▸ **TASK**: Search the entries for lines that contain the word "have", and report each one found.

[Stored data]
First-principles data

otherwise adsorbate-free Si(001)(2×1), band of the wag of SiH2 bonded to Ge and Si (one mode per cell) at the reacting site before the step SiH2* → SiH* + H* (bridging neighbouring atoms of two dimers in one row (Si and Ge)), cell covering 2.4 square nanometres / r2SCAN+rVV10 (remark: not checked against measurements; this method's intensities are noisy on Si and Ge, and weak ones by twofold or more) / infrared intensity (per cell, field normal to the surface): 0.4 km/mol
β-Si3N4(0001) with 6.0 NH2 and 6.0 NH per nm², band of the N-H stretch of hydrogen-bonded NH bonded to two Si (the higher in wavenumber of 2 such; one mode per cell) at the reacting site after the step N-H* + Si(nPr)Cl3 → N-Si(nPr)Cl2* + HCl, 1.5 nm² cell / rev-vdW-DF2 (remark: not checked against measurements; the product may have lower forms) / infrared intensity (per cell, field normal to the surface): 22 km/mol
α-cristobalite SiO2(101) with 4.9 single silanols per nm², band of the bend of NH bonded to Hf and N (mixed with the Hf-N stretch of NH bonded to Hf and N; the lower in wavenumber of 2 such; one mode per cell) at the reacting site after the step O-HfCl3* + N2H4 → O-HfCl2(NHNH2)* + HCl (earlier: HfCl4 binds at O-H and loses Cl as HCl), 1.6 nm² cell / r2SCAN+rVV10 (remark: not checked against measurements; the product may have lower forms; less sure, as it couples to atoms that were held) / infrared intensity (per cell, field normal to the surface): 2.5 km/mol
hydroxyl-covered (0001) face of alpha-Al$_2$O$_3$ with 15.3 bridged OH groups/nm², band of the O-H stretch of OH bonded to two Al (the higher in wavenumber of 2 such; 7 modes per cell), cell covering 1.4 square nanometres / DFT-PBEsol (remark: not checked against measurements) / infrared intensity (per cell, field normal to the surface): 86 km/mol
hydroxylated m-HfO$_2$($\bar{1}$11) with 2.3 terminal and 2.3 bridging OH groups per nm², band of the bend of OH bonded to Hf (the higher in wavenumber of 2 such; one mode per cell) at the reacting site after the step O-H* + HfI4 → O-HfI3* + HI, cell covering 1.3 square nanometres / r2SCAN+rVV10 (remark: not checked against measurements; the product may have lower forms) / infrared intensity (per cell, field normal to the surface): 0.7 km/mol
## KRuO3 (P4/mmm)
GGA-PBEsol results
volume: 11 Å3/atom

Simulation summary

AgAlSe2 (space group P3m1, trigonal), (0001) biaxial strain, ε = -0.5%
functional: B3PW91
calculated smallest direct gap: 2.198 eV
experimental value: unstrained AgAlSe2 (I-42d): band gap = 2.7 eV (powder, diffuse reflectance)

Simulation summary

DFT (PBEsol) predicts that MnB2 [P6/mmm] (at a pressure of 20 GPa) has a cell length a of 2.938 Å, a unit-cell parameter c of 2.781 Å, a mass per unit volume of 6.115 g cm⁻³, a mean nearest-neighbour (NN) spacing of 1.862 Å, a distance from boron to the closest atom in its first coordination shell of 1.696 Å and a maximum distance from B to its first-shell neighbors of 1.696 Å. Experiment gives MnB2 (P6/mmm) at ambient pressure a = 3.009, c = 3.039 Å. Experiment gives MnB2 (hexagonal, P6/mmm) at ambient pressure a density of 5.3 g/cm³ (298 K). r2SCAN+D3(BJ) gives InS [P6_3/mmc] (initial structure: wurtzite) (remark: doubtful: it includes the strain energy of another functional's geometry) a relative energy vs. the P63/mmc polymorph of 273.9 meV atom⁻¹. PET-OMat-S (machine-learned potential) gives Pt3PdGe4 [Pm] a volume of 16.8 Å3/atom. r2SCAN+rVV10 predicts that ZrSnGe2Se8 [Pmm2] (at a pressure of 8 GPa) has an average DOS within approximately ±0.4 eV of the Fermi level of 0.366 states/eV per atom. DFT (PBEsol) gives CoTi [Pm-3m] an average DOS within approximately ±0.2 eV of the Fermi level of 1.115 states/eV per atom, an average vF of 3.164 10⁵ m/s, a spin polarisation near the Fermi level of 13.56 % and a maximum spin magnetic moment on a single atom of 0.750 μ_B. PBE+D3(BJ) gives MgSn5O6 [P4mm] (at a pressure of 4 GPa) a volume of 15.7 Å3/atom. DFT-LDA predicts that InGaMgO4 [Imma] has an orientationally averaged effective hole mass (harmonic average) of 1.349 mₑ. GFN1-xTB (tight binding) gives rock-salt AlP [Fm-3m] a volume of 17.4 Å3/atom. HSE03 gives In4PbI6 [Pbam] a calculated bandgap energy of 1.94 eV. DFT (PBEsol) predicts that an isolated sheet of ordered NbS1.5Se0.5 (with the lattice vectors of Mo2S3Se) has an average DOS within approximately ±0.2 eV of the Fermi level of 0.845 states/eV per atom. vdW-DF predicts that ScInAlGaO6 [R3] (remark: doubtful) has an orientationally averaged effective hole mass (harmonic average) of 2.314 mₑ. DFT (PBEsol) predicts that NbSi3C2Ge2 [Amm2] has a calculated bandgap energy of 0.00 eV. PET-OMAD-S (machine-learned potential) predicts that InAlO3 [P63/mmc] (+1% biaxial strain in the (10-10) plane) (remark: without LO-TO splitting) has an ω_max(Γ) of 726 cm^-1. r2SCAN+D3(BJ) gives HfTi4S3Se7 [P3m1] (-1.2% biaxial strain in the (0001) plane) a cell length a of 3.503 Å, a unit-cell parameter c of 30.02 Å, a mass per unit volume of 5.304 g cm⁻³, a mean nearest-neighbour (NN) spacing of 2.509 Å, a distance from titanium to the closest atom in its first coordination shell of 2.415 Å and a maximum distance from Ti to its first-shell neighbors of 2.563 Å. BLYP predicts that NiAs-type CrTe [P63/mmc] (-2% biaxial strain in the (0001) plane) has a volume of 24.8 Å3/atom. Experimentally, unstrained CrTe (P63/mmc) has a volume of 21.31 Å³/atom (diffraction). PBE0@PBE predicts that Be4TeO7 [F-43m] (at a pressure of 12 GPa) has a calculated bandgap energy of 4.51 eV.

▸ **OUTPUT BELOW**:
β-Si3N4(0001) with 6.0 NH2 and 6.0 NH per nm², band of the N-H stretch of hydrogen-bonded NH bonded to two Si (the higher in wavenumber of 2 such; one mode per cell) at the reacting site after the step N-H* + Si(nPr)Cl3 → N-Si(nPr)Cl2* + HCl, 1.5 nm² cell / rev-vdW-DF2 (remark: not checked against measurements; the product may have lower forms) / infrared intensity (per cell, field normal to the surface): 22 km/mol
α-cristobalite SiO2(101) with 4.9 single silanols per nm², band of the bend of NH bonded to Hf and N (mixed with the Hf-N stretch of NH bonded to Hf and N; the lower in wavenumber of 2 such; one mode per cell) at the reacting site after the step O-HfCl3* + N2H4 → O-HfCl2(NHNH2)* + HCl (earlier: HfCl4 binds at O-H and loses Cl as HCl), 1.6 nm² cell / r2SCAN+rVV10 (remark: not checked against measurements; the product may have lower forms; less sure, as it couples to atoms that were held) / infrared intensity (per cell, field normal to the surface): 2.5 km/mol
hydroxylated m-HfO$_2$($\bar{1}$11) with 2.3 terminal and 2.3 bridging OH groups per nm², band of the bend of OH bonded to Hf (the higher in wavenumber of 2 such; one mode per cell) at the reacting site after the step O-H* + HfI4 → O-HfI3* + HI, cell covering 1.3 square nanometres / r2SCAN+rVV10 (remark: not checked against measurements; the product may have lower forms) / infrared intensity (per cell, field normal to the surface): 0.7 km/mol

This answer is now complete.